··· Text block ···

SIMPLE SUSHI
Kids can help with this Japanese dish. They can help cook the sticky rice and then roll and assemble the pieces with their preferred ingredients
Provided by Barney Desmazery
Categories Lunch
Time 55m
Yield Makes enough sushi for 6 as a main, or 4 with leftovers for lunchboxes
Number Of Ingredients 11
Steps:
- KIDS the writing in bold is for you. ADULTS the rest is for you. TO MAKE SUSHI ROLLS: Pat out some rice. Lay a nori sheet on the mat, shiny-side down. Dip your hands in the vinegared water, then pat handfuls of rice on top in a 1cm thick layer, leaving the furthest edge from you clear.
- Spread over some Japanese mayonnaise. Use a spoon to spread out a thin layer of mayonnaise down the middle of the rice.
- Add the filling. Get your child to top the mayonnaise with a line of their favourite fillings - here we've used tuna and cucumber.

···

• _Prompt A_: List all the figures written in digits in the sushi recipe, and state what each one refers to.
• _Prompt B_: Decide whether each statement agrees with the sushi recipe, answering yes or no and quoting the words that settle it: (i) The nori sheet is placed on the mat with its shiny side facing up. (ii) The mayonnaise is spread thinly along the middle of the rice. (iii) The rice covers the edge that is furthest from you.

··· Provided data ···

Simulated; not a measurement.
{"formula": "NiNb2O6", "space_group": "P4_2/mnm", "property": "effective masses", "method": {"name": "r²SCAN+U without spin–orbit coupling or phonons, as the bare bands' conductivity masses, averaged over each edge's carriers at 300 K", "program": "The DFT code and BoltzTraP2 26.3.1", "known_error": "We have no test on magnets, whose masses depend strongly on the functional and the U."}, "notes": ["A carrier's mass is the harmonic mean over directions.", "The distance to the next band is the least at one k-point, among the states within 0.1 eV of the edge.", "The masses are averaged over magnetic domains.", "The moments are held in their order, which a real crystal may have lost at 300 K. Another order, even of nearly the same energy, can halve or double a heavy mass.", "These masses can depend strongly on the U, and with the same U two codes differed by a quarter in one of our tests. Real carriers in such a crystal may hop as small polarons, which are left out.", "The remaining notes are on the crystal's structure and ground state.", "In our tests on oxides of divalent Mn or Ni, the gap in r²SCAN with a U was mostly too narrow, by up to 1.8 eV.", "r²SCAN+U can choose the wrong magnetic order, or give one to a crystal that really has none."], "values": {"electron_mass_mₑ": 2.1, "electron_masses_by_direction_mₑ": {"in the ab plane": 4.3, "along c": 1.0}, "electron_density_of_states_mass_mₑ": 3.5, "effective_density_of_conduction_states_at_300_K_per_cm3": 1.6e+20, "distance_to_the_next_conduction_band_of_its_spin_eV": 0.01, "hole_mass_mₑ": 2.2, "hole_masses_by_direction_mₑ": {"in the ab plane": 2.0, "along c": 2.6}, "hole_density_of_states_mass_mₑ": 2.1, "effective_density_of_valence_states_at_300_K_per_cm3": 7.5e+19, "distance_to_the_next_valence_band_of_its_spin_eV": 0.06}, "structure": {"cell": {"a": 4.733, "c": 9.098}, "sites": [["Ni", "2a", 0, 0, 0], ["Nb", "4e", 0, 0, 0.3315], ["O", "4f", 0.3097, 0.3097, 0], ["O", "8j", 0.2976, 0.2976, 0.3262]], "relaxed_in": "r²SCAN+U (U = 2.4 eV on Ni)", "starting_structure": "a calculated one from the Materials Project"}, "ground_state": {"method": "r²SCAN+U", "program": "dft", "energy_above_hull_meV_per_atom": 30, "magnetic_order": "antiferromagnetic"}, "notes_on_the_results": {"notes": ["The magnetic cell is twice as large as the crystal's primitive cell. That folds the bands, so the next band can be the same one, brought from another wavevector.", "The remaining notes are on the crystal's structure and ground state.", "The crystal lies 30 meV per atom above another structure of this formula, a measured one (COD 2002316) in space group Pbcn."]}, "run_times": {"this_property": ["r²SCAN+U single point with band energies, 8 runs (36 atoms, 96 k-points, spin-polarised): from 60 s (bands at 4 k-points) to 4.6 min (bands at 251 k-points) on 16 vCPUs (AMD EPYC), summing to 23 min.", "BoltzTraP2, band interpolation and Boltzmann transport (36 atoms, 20 bands, 453 irreducible k-points): 18 s on 4 vCPUs (AMD EPYC).", "Together these used 6.2 vCPU-hours."]}}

···

• _Exercise output A_:
- 55m: the time
- 6: the number of people the sushi is enough for as a main
- 4: the number it is enough for with leftovers for lunchboxes
- 11: the number of ingredients
- 1cm: the thickness of the layer of rice

• _Exercise output B_:
(i) No: "shiny-side down".
(ii) Yes: "spread out a thin layer of mayonnaise down the middle of the rice".
(iii) No: "leaving the furthest edge from you clear".